This lab shows how to work with a dataset where we want to summarize the information by two separate groups. In this case, its male red deer of two different ages, 10 years only and 13+ years old.
Set the appropriate working directly
setwd("C:/Users/lisanjie2/Desktop/TEACHING/1_STATS_CalU/1_STAT_CalU_2016_by_NLB/Lab/Lab4b")
Load the csv file
harem <- read.csv("harem.csv")
summary(harem)
## age.class harem.mean.size
## age.10 :27 Min. : 1.000
## age.13.plus:13 1st Qu.: 3.524
## Median : 6.346
## Mean : 6.615
## 3rd Qu.: 8.712
## Max. :14.963
Note that the summary command DOES NOT split the data up by the categorical variable. The mean, median etc reported is for the entire column of data. It is therefore not very meaningful.
When data is organized by groups in a spreadsheet R can automatically split it up by group and make boxplot. The boxplot() function splits up the two groups automatically. Other functions that can do this include t.test() for t tests and lm() for regression and ANOVA. Not all basic R functions, however, deal with grouped data so easily.
boxplot(harem.mean.size ~ age.class, data = harem)
The subset() command can split data up. It takes on several arguments.
Note that he only thing in qutoes is “age.10”, and that age.class is follwed by TWO equals signs.
age.10.group <- subset(x = harem,
select = c(age.class, harem.mean.size),
age.class == "age.10")
In words, this function read “subset the harem data set for me; grab the age.class and harem.mean.size columns”, and give me back just the rows of data where age.class equals “age.10”.

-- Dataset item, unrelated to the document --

PBE+D3(BJ) run on tetragonal In2Te5 in I4/m, tetragonal finished: bulk modulus K = 23 GPa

First-principles data

PBE0-D3(BJ) predicts that the gas-phase reaction AlH2I → AlH2 + I has an Al-I bond distance to the departing ligand in the reactant complex of 2.473 Å, a total Mayer-Wiberg bond order to the leaving ligand of 1.15, a relaxed force constant (1/compliance constant) of the scissile bond of 170 N/m, a sum of Bader atomic charges over the leaving ligand in the reactant of -0.76 e and a D_e to unrelaxed fragments of 383 kJ mol⁻¹.

PBE0-D3(BJ) predicts that the gas-phase reaction AlHI2 → AlHI + I has an Al-I bond distance to the departing ligand in the reactant complex of 2.459 Å, a total Mayer-Wiberg bond order to the leaving ligand of 1.13, a relaxed force constant (1/compliance constant) of the scissile bond of 175 N/m, a sum of Bader atomic charges over the leaving ligand in the reactant of -0.74 e and a D_e to unrelaxed fragments of 365 kJ mol⁻¹.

To get the “age.13.plus” subset of data we change the “age.class =…” part of this code
age.13.plus.group <- subset(x = harem,
select = c(age.class, harem.mean.size),
age.class == "age.13.plus")
We now split our origina harem dataframe into two separate, new data frames. We can use the summary command on each one separately
summary(age.10.group)
## age.class harem.mean.size
## age.10 :27 Min. : 1.000
## age.13.plus: 0 1st Qu.: 5.894
## Median : 8.071
## Mean : 8.220
## 3rd Qu.: 9.642
## Max. :14.963
summary(age.13.plus.group)
## age.class harem.mean.size
## age.10 : 0 Min. :1.000
## age.13.plus:13 1st Qu.:2.000
## Median :3.000
## Mean :3.284
## 3rd Qu.:4.000
## Max. :6.037
The hist() does not have any automatic feature for spiltting up data. We can make histograms for each subgroup by calling hist() on each one separately
For the age 10 group
hist(age.10.group$harem.mean.size)
For the age 13+ group
hist(age.10.group$harem.mean.size)
Notice that we use a very different grammer for this command than the boxplot command; there is no “~”. There is a“$”. The way this command reads is “make a histogram of the age.10.group dataframe, using the column for harem.mean.size”.

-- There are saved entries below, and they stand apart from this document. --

Ga4PAs2Sb (P1, no. 1) (P1-ordered, unlike-pair fraction 60%) was studied in GFN1-xTB (tight binding), where its energy relative to the ordered Cm structure equals -0.810 meV per atom.

YInN2 (C2/m) (R-3m order) was studied in PET-OMat-S (machine-learned potential), where its energy relative to the ordered Cm structure equals -7.722 meV per atom.

Cd3ZnS3Se (P1, no. 1) (P1-ordered, unlike-pair fraction 46%) was studied in SevenNet-0+D3(BJ) (machine-learned potential), where its energy relative to the ordered Cm structure equals 0.243 meV per atom.

Within Stillinger-Weber (force field), Cd3ZnS4 (Cm, no. 8) (P1-ordered, unlike-pair fraction 46%) is found to have an energy relative to the ordered Cm structure of -2.995 meV per atom.

Zn3Mg4O7 (C2/m, no. 12) (C2/m-ordered, unlike-pair fraction 48%) was studied in PBE+D3 (remark: doubtful: it includes the strain energy of another functional's geometry), where its energy relative to the ordered Cm structure equals 0.552 meV per atom.

AlScN2 (C2/m, no. 12) was studied in PET-OMat-S+D3(BJ) (machine-learned potential), where its energy relative to the ordered Cm structure equals -14.47 meV per atom.

Within MS2, Sn2Sb2Te5 (P-1, no. 2) (remark: doubtful: it includes the strain energy of another functional's geometry) is found to have an energy relative to the ordered Cm structure of 1.844 meV per atom.

TaNbC2 (C2/m) (C2/m order) was studied in GGA-PBEsol (remark: doubtful: it includes the strain energy of another functional's geometry), where its energy relative to the ordered Cm structure equals 0.764 meV per atom.

Within HSE, Ge2BiSbTe5 (P1, no. 1) (P1-ordered, unlike-pair fraction 67%) (remark: doubtful: it includes the strain energy of another functional's geometry) is found to have an energy relative to the ordered Cm structure of -5.271 meV per atom.

Mg2BrCl3 (C2/m) was studied in PBEsol+D3(BJ) (remark: doubtful: it includes the strain energy of another functional's geometry), where its energy relative to the ordered Cm structure equals 1.460 meV per atom.

Y2GeSiO7 (C2/m, no. 12) (C2/m-ordered, unlike-pair fraction 100%) was studied in GGA-PBE (remark: doubtful: it includes the strain energy of another functional's geometry), where its energy relative to the ordered Cm structure equals 0.371 meV per atom.

Within r²SCAN, GST (Ge2Sb2Te5) (P1, no. 1) (P1-ordered, unlike-pair fraction 56%) (remark: doubtful: it includes the strain energy of another functional's geometry) is found to have an energy relative to the ordered Cm structure of 0.216 meV per atom.

Within PBE0, SnGeSb2Te5 (P1, no. 1) (P1-ordered, unlike-pair fraction 56%) (remark: doubtful: it includes the strain energy of another functional's geometry) is found to have an energy relative to the ordered Cm structure of -1.548 meV per atom.

Within PET-OMat-S (machine-learned potential), Ga3P2As (Cm) (Imm2 order) is found to have an energy relative to the ordered Cm structure of -2.400 meV per atom.

Within GGA-PBEsol, SnGeSi6 (P1, no. 1) (P1-ordered, unlike-pair fraction 67%) (remark: doubtful: it includes the strain energy of another functional's geometry) is found to have an energy relative to the ordered Cm structure of -0.844 meV per atom.

Within SevenNet-l3i5 (machine-learned potential), SnGe3Se4 (R3m, no. 160) is found to have an energy relative to the ordered Cm structure of 6.777 meV per atom.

We can plot these two histograms next to each other, but it requires a function in R that is bit obscure, par, and an arguement in it mfrow.
What this will do is change the plotting parameters, and tells it R to make 2 plots next to each other.
First, the par() command
par(mfrow = c(1,2))
Notice that when we run this command nothing happens.
Now, make a histogram. Run both hist command back to back
par(mfrow = c(1,2))
hist(age.10.group$harem.mean.size)
hist(age.13.plus.group$harem.mean.size)
The text that gets put automatically at the top of the graph is kinda annoying. We can get rid of it using the arguement main = “” . The “” means “nothing”
par(mfrow = c(1,2))
hist(age.10.group$harem.mean.size, main = "")
hist(age.13.plus.group$harem.mean.size, main = "")
The tapply() function can split data up into groups and then apply a function to the groups, giving you just a summary of the data. This is really handy for calculating and then plotting the means of two groups.
First, we’ll calcualte the mean of the data in the harem\(harem.mean.size column, splitting up by the groups found in harem\)age.class, using the mean function.
tapply(harem$harem.mean.size, #the numeric variable
harem$age.class, #the categorical variable
FUN = mean, #the mathematical operation
na.rm = T)
## age.10 age.13.plus
## 8.219715 3.283557
We can store that information in an object.
my.means <- tapply(harem$harem.mean.size, #the numeric variable
harem$age.class, #the categorical variable
FUN = mean, #the mathematical operation
na.rm = T)
my.means
## age.10 age.13.plus
## 8.219715 3.283557
We can do this for other functions, such as the standard deviation.
my.sd <- tapply(harem$harem.mean.size, #the numeric variable
harem$age.class, #the categorical variable
FUN = sd, #the mathematical operation
na.rm = T)
my.sd
## age.10 age.13.plus
## 3.519256 1.645208
Using the length() function, we can get the sample size of each group.
my.sample.size <- tapply(harem$harem.mean.size, #the numeric variable
harem$age.class, #the categorical variable
FUN = length
)
my.sample.size
## age.10 age.13.plus
## 27 13
We can then do math on these objects. Here, we can take both sd values and divide them by the square root of the sample size to get the standard error. Note that R allows you to do math on sets of numbers and it keeps them straigth for you.
my.se <- my.sd/sqrt(my.sample.size)